Said the Walrus to the Carpenter, It Would Be Very Nice (1985), a collage by Lenore Tawney, features an image of a walrus that protrudes through a curtain of oblong shapes. One of Tawney’s later collages, Said the Walrus is a reference in both title and subject to “The Walrus and the Carpenter,” a narrative poem from Lewis Carroll’s 1871 book Through The Looking Glass, which explores the theme of deception through meaning in language. In the poem, the Walrus uses word play to trick a spat of oysters into attending a feast at which they all are eaten. The Walrus in Carroll’s poem is complacent in carrying out his deceit, but he expresses reservation about the trickery in which he engages. By exposing the implications of the plot afoot, the Walrus becomes the mediator between the audience and the events in the story.
The image of a walrus in Tawney’s piece is framed by a cut-out square, which, in concert with the shapes collaged over the top, suggests a stage. Tawney’s contextualization of this image in a stage-like frame introduces an element of performance, a form of play between language and action. Play is associated with the mobility of meaning – the combination of two elements that are not usually put together – which presents a challenge to fixed meaning. Alternative meanings enable the possibility of difference, and the Walrus in this work is the character that exposes an alternative to the story: letting the oysters go, rather than perpetuating the trap.

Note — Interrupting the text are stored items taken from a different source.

With r²SCAN, we obtain for one Ir atom dissolved in the fluorosilicate dielectric (SiOF) with 7% F (q = +3, midgap Fermi level, mean over the most stable site in each supercell) (remark: not checked against measurements; the glass is a bond-switching model) a solution energy (against bulk Ir) of 12.23 eV and a solution energy (against a free Ir atom) of 5.13 eV.
Calculations on the point defect Pt_i in hafnium nitride [Fm-3m] with PBEsol on r2SCAN geometries (remark: not checked against measurements; it pushes an atom of N off its site) yield a solution energy (against bulk Pt) of 9.04 eV.
Calculations on the point defect In_W in tungsten disilicide [I4/mmm] (rich limits from the elemental reference phases or the onset of spontaneous vacancy formation, neglecting secondary compound phases) with RPBE on r2SCAN geometries (remark: not checked against measurements; may not be converged with the cell's size) yield a solution energy (W-rich, In from bulk In) of 5.22 eV and a solution energy (Si-rich, In from bulk In) of 4.31 eV.
Calculations on an In atom inserted into amorphous Ru50Ta50 (initially placed in the largest voids and relaxed, averaged over sites) with r²SCAN (remark: not checked against measurements; a learned potential made the glass) yield a solution energy (against bulk In) of 0.93 eV.
Calculations on the point defect Na_Ti in titanium trialuminide [I4/mmm] (rich limits from the elemental reference phases or the onset of spontaneous vacancy formation, neglecting secondary compound phases) with optB86b-vdW on r2SCAN geometries (remark: not checked against measurements) yield a solution energy (Ti-rich, Na from bulk Na) of 2.75 eV and a solution energy (Al-rich, Na from bulk Na) of 1.14 eV.
Calculations on one HCl molecule in densified amorphous SiO2 (at one cell's lowest site, centred 2.9 Å from the nearest atom of the undisturbed glass, closest contact H to O 2.03 Å) with rev-vdW-DF2 on r2SCAN+rVV10 geometries (remark: not checked against measurements; the glass is a bond-switching model; for the intact gas, which may also react with the glass) yield a solution energy (from the free gas, negative if bound) of -0.34 eV.
Calculations on an Pb atom inserted into amorphous Si3N4 (q = +1, midgap Fermi level, mean over the most stable site in each supercell) with HSE06 on r2SCAN geometries (remark: not checked against measurements; a learned potential made the glass; charge or spin leaves the guest in some cells; the guest binds to a flaw of the glass in some cells) yield a solution energy (against a free Pb atom) of -0.09 eV.
Calculations on an extra Ru atom in amorphous Zn2SiO4 (charge +3, Fermi level at mid-gap, mean over cells' lowest sites) with DD-PBE0 on r2SCAN geometries (remark: not checked against measurements; a learned potential made the glass) yield a solution energy (against a free Ru atom) of -4.29 eV.
With optB86b-vdW on r2SCAN geometries, we obtain for the point defect Si_N in zirconium nitride [Fm-3m] (remark: not checked against measurements) a solution energy (against bulk Si and N2) of 5.78 eV.
Calculations on Au on N's site in Ta2N [P-31m] (the lowest of the inequivalent sites) with r²SCAN (remark: not checked against measurements) yield a solution energy (against bulk Au and N2) of 8.87 eV.
With RPBE on r2SCAN geometries, we obtain for Ag on Ti's site in TiB2 [P6/mmm] (rich limits set by the pure elements or spontaneous vacancies, ignoring other compounds) (remark: not checked against measurements; may not be converged with the cell's size) a solution energy (Ti-rich, Ag from bulk Ag) of 6.59 eV and a solution energy (B-rich, Ag from bulk Ag) of 3.49 eV.
With r²SCAN, we obtain for oxygen trapped by the aluminum vacancy in cobalt aluminide [Pm-3m] (O with 1 Co and 4 Al neighbors, one Co having left its site to become an antisite on the Al sublattice, including vacancy formation, O and Al chemical potentials from gaseous O2 and pure Al) (remark: not checked against measurements; run without spin, though r2SCAN would give the crystal moments; run without spin, though it lies lower with spin) a solution energy (without zero-point energy) of 1.48 eV and a solution energy (with zero-point energy) of 1.50 eV.
With r2SCAN+rVV10, we obtain for one CH4 molecule in amorphous Si-O-C network in which 9% of the atoms are C and none are H (model stoichiometry Si42C10O64) (lowest-energy solute site in one amorphous cell, centred 3.35 Å from the nearest atom of the solute-free host, minimum solute–host separation r(H–O) = 3.01 Å) (remark: not checked against measurements; the glass is a bond-switching model) a solution energy (from the free gas, negative if bound) of -0.34 eV and a zero-point correction to the solution energy of 0.03 eV.
Calculations on one La atom dissolved in the fluorosilicate dielectric (SiOF) with 7% F (q = +1, midgap Fermi level, mean over the most stable site in each supercell) with PBEsol on r2SCAN geometries (remark: not checked against measurements; the glass is a bond-switching model) yield a solution energy (against bulk La) of -1.28 eV and a solution energy (against a free La atom) of -6.02 eV.
With PBE0-D3(BJ) on r2SCAN+rVV10 geometries, we obtain for one H2O molecule in amorphous HfAl2O5 (at one cell's lowest site, centred 2.26 Å from the nearest atom of the undisturbed glass, closest contact H to O 1.36 Å) (remark: not checked against measurements; a learned potential made the glass; for the intact gas, which may also react with the glass) a solution energy (from the free gas, negative if bound) of -0.48 eV.
Calculations on an Sr atom inserted into amorphous Si3N4 (for q = 0, averaged over cells with only the lowest-energy site of each counted) with r²SCAN (remark: not checked against measurements; a learned potential made the glass; the guest binds to a flaw of the glass in some cells) yield a solution energy (against bulk Sr) of -1.81 eV and a solution energy (against a free Sr atom) of -3.64 eV.
Calculations on an extra Au atom in amorphous Ti42Si8N50 (relaxed from the largest voids, mean over sites) with r²SCAN (remark: not checked against measurements; a learned potential made the glass; the glass settled further at some sites) yield a solution energy (against bulk Au) of 0.48 eV.
Calculations on one He atom in ZrSiO4 glass (lowest-energy solute site in one amorphous cell, centred 2.86 Å from the nearest atom of the solute-free host, minimum solute–host separation r(He–O) = 2.87 Å) with rev-vdW-DF2 on r2SCAN+rVV10 geometries (remark: not checked against measurements; a learned potential made the glass) yield a solution energy (from the free gas, negative if bound) of -0.04 eV.
Calculations on the point defect Cl_i in platinum dialuminide [Fm-3m] (lowest-energy site, Cl referenced to HCl with H2 as by-product) with RPBE on rescaled r2SCAN geometries (remark: not checked against measurements; a lower, broken-up form of the interstitial isn't counted) yield a solution energy (without zero-point energy) of 3.43 eV and a solution energy (with zero-point energy from r2SCAN) of 3.42 eV.
Calculations on one HCl molecule in organosilicate glass (SiCOH) with CH2 as a quarter of its bridges (modelled as Si32C16O48H32) (at one cell's lowest site, centred 3.13 Å from the nearest atom of the undisturbed glass, closest contact H to O 1.82 Å) with PBE0-D3(BJ) on r2SCAN+rVV10 geometries (remark: not checked against measurements; the glass is a bond-switching model) yield a solution energy (from the free gas, negative if bound) of -0.50 eV.
With HSE06 on r2SCAN geometries, we obtain for an Ir atom inserted into amorphous HfO2 (for q = 0, averaged over cells with only the lowest-energy site of each counted) (remark: not checked against measurements; a learned potential made the glass; the glass settled further in some cells) a solution energy (against a free Ir atom) of -2.86 eV.
With PBEsol on r2SCAN geometries, we obtain for an Mo atom inserted into amorphous La2O3 (q = +5, midgap Fermi level, mean over the most stable site in each supercell) (remark: not checked against measurements; a learned potential made the glass; the glass settled further in some cells; this method may prefer other sites) a solution energy (against bulk Mo) of 0.29 eV and a solution energy (against a free Mo atom) of -6.83 eV.
Calculations on Pd on Al's site in NiAl [Pm-3m] (rich limits set by the pure elements or spontaneous vacancies, ignoring other compounds) with RPBE on r2SCAN geometries (remark: not checked against measurements) yield a solution energy (Ni-rich, Pd from bulk Pd) of -0.43 eV and a solution energy (Al-rich, Pd from bulk Pd) of 0.61 eV.
With optB86b-vdW on r2SCAN geometries, we obtain for Cu on C's site in NbC [Fm-3m] (rich limits set by the pure elements or spontaneous vacancies, ignoring other compounds) (remark: not checked against measurements) a solution energy (Nb-rich, Cu from bulk Cu) of 2.33 eV and a solution energy (C-rich, Cu from bulk Cu) of 2.46 eV.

Challenges to authoritative meaning are common throughout Tawney’s work, and she often looked to artists around her for material, taking the formal strategies of others and processing them through her own personal referential vocabulary. A striking element of Tawney’s work is its almost diametric opposition, in its personal inflections, to that of her once-partner, Agnes Martin.1 One of the foremost figures in geometric abstraction in the post-war period, Martin’s artworks offer little in the way of external or personal referents beyond her meticulously handcrafted grids. Tawney’s Biblioteca Chemica (1966) consists of a wooden rack of square compartments filled with small vials of material. This work echoes Martin’s formal vocabulary, but in lieu of carefully rendered lines, Tawney employs a found object as the grid formation. The small vials, labeled by hand in tiny script, contained within infuse the work with a sense of the personal; we can read the artist’s handwriting on the tops of the rubber stoppers. By deploying handwriting and hand-collected materials alongside the grid—which is associated with uniformity and yet, somewhat paradoxically, is also the signature formal strategy of her once-partner—Tawney performs a complex conflation of the personal and the impersonal. Thus she makes the mechanisms that bridge or challenge distinctions between public and private meaning the subject of her work.
1. There is no evidence in the Lenore G. Tawney Foundation archives of the relationship between Lenore Tawney and Agnes Martin. However, given the social strictures of the time, such an omission is hardly surprising. Several other sources in the Smithsonian Institution’s Archives of American Art nonetheless address their relationship. For further information, please consult Jonathan D. Katz, “Agnes Martin and the Sexuality of Abstraction,” in Agnes Martin, eds. Lynne Cooke and Karen Kelly (New Haven: Yale University Press, 2012), 92-121.